CIA Head, Journalist to Debate National Security and Press Freedoms

DURHAM, N.C. -- Two of the leading voices in the national debate over government surveillance programs and press freedoms will square off Nov. 11 at Duke University’s Sanford School of Public Policy.

Former director of the CIA and NSA Gen. Michael Hayden and Pulitzer Prize-winning journalist Barton Gellman will share a stage for the first time to discuss “Leakers or Whistleblowers? National Security Reporting in the Digital Age.” The event -- which is the 2013 Robert R. Wilson Lecture -- begins at 6 p.m. in Fleishman Commons. It is free and open to the public.

The massive leaks of classified information by U.S. army intelligence analyst Bradley Manning and National Security Agency (NSA) contractor Edward Snowden and the government's aggressive prosecution of leakers have raised tension between reporters and U.S. national security agencies. The speakers will address the NSA surveillance programs revealed by Snowden as well as topics such as whether leaks are damaging programs on which our national security relies and whether leakers are necessary to help the press hold government accountable.

Hayden is a retired U.S. Air Force four-star general. During his nearly 40-year military career, he was commander of the Air Intelligence Agency and director of the Joint Command and Control Warfare Center. He directed the NSA from 1999 to 2005 and the CIA from 2006 to 2009. Hayden served as a foreign policy adviser to Mitt Romney’s 2012 presidential campaign. He is a principal at the Chertoff Group and a distinguished visiting professor at the George Mason University School of Public Policy.

Gellman was among a handful of journalists with whom Snowden shared classified information. He and Laura Poitras broke the story this summer of the NSA’s domestic data-mining program, PRISM. Previously, Gellman’s Washington Post series on Dick Cheney, written with Jo Becker, won a 2008 Pulitzer Prize. He is the author of “Angler: The Cheney Vice Presidency.” Gellman is now a senior fellow at the Century Foundation, a contributing editor for TIME magazine and author in residence at Princeton University's Woodrow Wilson School.

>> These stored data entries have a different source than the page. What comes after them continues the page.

Calculated properties

Crystal & Symmetry & Functional & Remark & Result \\
\hline
VSr₂N₃ & Cmcm & DFT (r2SCAN) & - & volume 16.9 Å³/atom \\
CoRaIO₆ & P312 & DFT (r2SCAN) & - & Bader partial charge averaged over Ra sites 1.75 e; Bader partial charge averaged over Co sites 1.51 e; Bader partial charge averaged over I sites 3.53 e; Bader partial charge averaged over O sites -1.13 e \\
La2Cu2SnSi & P-6m2 & DFT (r2SCAN) & - & volume 23.4 Å³/atom \\
Sr2CaF6 & Immm & DFT (r2SCAN) & - & minimum Ca–F interatomic distance 2.38 Å; minimum Sr–F interatomic distance 2.48 Å \\
W₃ZrRb₂O₁₂ & R3̄m & DFT (r2SCAN) & - & conduction-band effective mass parallel to the ab plane 0.99 m_e \\
La₃P₂Te & P3̄m1 & r2SCAN+rVV10 & - & bulk elastic modulus 72 GPa \\
CaKSbCl₆ & P312 & r2SCAN+rVV10 & - & E_hull 36 meV/atom; cohesive energy (E_coh) 3.45 eV atom⁻¹; ρ_calc 2.49 g cm⁻³; formation energy per atom including spin-orbit coupling -1.913 eV atom⁻¹ \\
Rb3SrCa2Cl9 & P-3m1 & r2SCAN+rVV10 & - & minimum Ca–Cl interatomic distance 2.66 Å; minimum Sr–Cl interatomic distance 2.80 Å; minimum Rb–Cl interatomic distance 3.71 Å \\
ZnMg₃Sr & P2₁/m & DFT (r2SCAN) & elastically unstable & C11 55.3 GPa; C12 16.4 GPa; C13 25.4 GPa; C22 53.5 GPa; C23 21.3 GPa; C33 65.1 GPa \\
In₂Ag₆Mg & P4₂/mnm & DFT (r2SCAN) & - & Ag 4d orbital occupancy per atom 9.8; centroid of the occupied Ag 4d PDOS (E_F = 0) -5.19 eV; In 5s orbital occupancy per atom 1.4; centroid of the occupied In 5s PDOS (E_F = 0) -6.09 eV; In 5p orbital occupancy per atom 2.9; centroid of the occupied In 5p PDOS (E_F = 0) -3.15 eV \\
GaMnTi & P6₃/mmc & DFT (r2SCAN) & - & electronic density of states at the Fermi level N(E_F) 0.36 per eV per atom \\
WCs₃Cl₂F₆ & C2/m & r2SCAN+U & - & magnitude of the W spin magnetic moment with spin-orbit coupling 0.41 μ_B; net spin magnetisation including spin-orbit coupling 0.92 μB per formula unit \\
Ni₁₂ZrB₆ & R3̄m & DFT (r2SCAN) & - & bulk elastic modulus 234 GPa \\
TiAgZn & P4/nmm & DFT (r2SCAN) & - & V_zz(Ti) -1.02 ×10²¹ V/m²; Ti quadrupolar asymmetry parameter η_Q 0.00; absolute value of the nuclear quadrupole coupling constant of titanium 6.09 MHz; highest Ti NQR frequency 1.31 MHz; V_zz(Ag) 1.85 ×10²¹ V/m²; Ag quadrupolar asymmetry parameter η_Q 0.00 \\
Sn₅Li₂ & P4/mbm & DFT (r2SCAN) & - & calculated E_g 0.00 eV \\
YTl₃I₆ & C2 & r2SCAN+rVV10 & - & calculated minimum direct band gap with spin-orbit coupling 2.69 eV \\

Free parking for the event will be available in the Sanford School lot. Those unable to attend can watch a live stream online.

The event is co-sponsored by the Sanford School, Triangle Center on Terrorism and Homeland Security, DeWitt Wallace Center for Media & Democracy, Duke Program in American Grand Strategy, Triangle Institute for Security Studies and the Alexander Hamilton Society.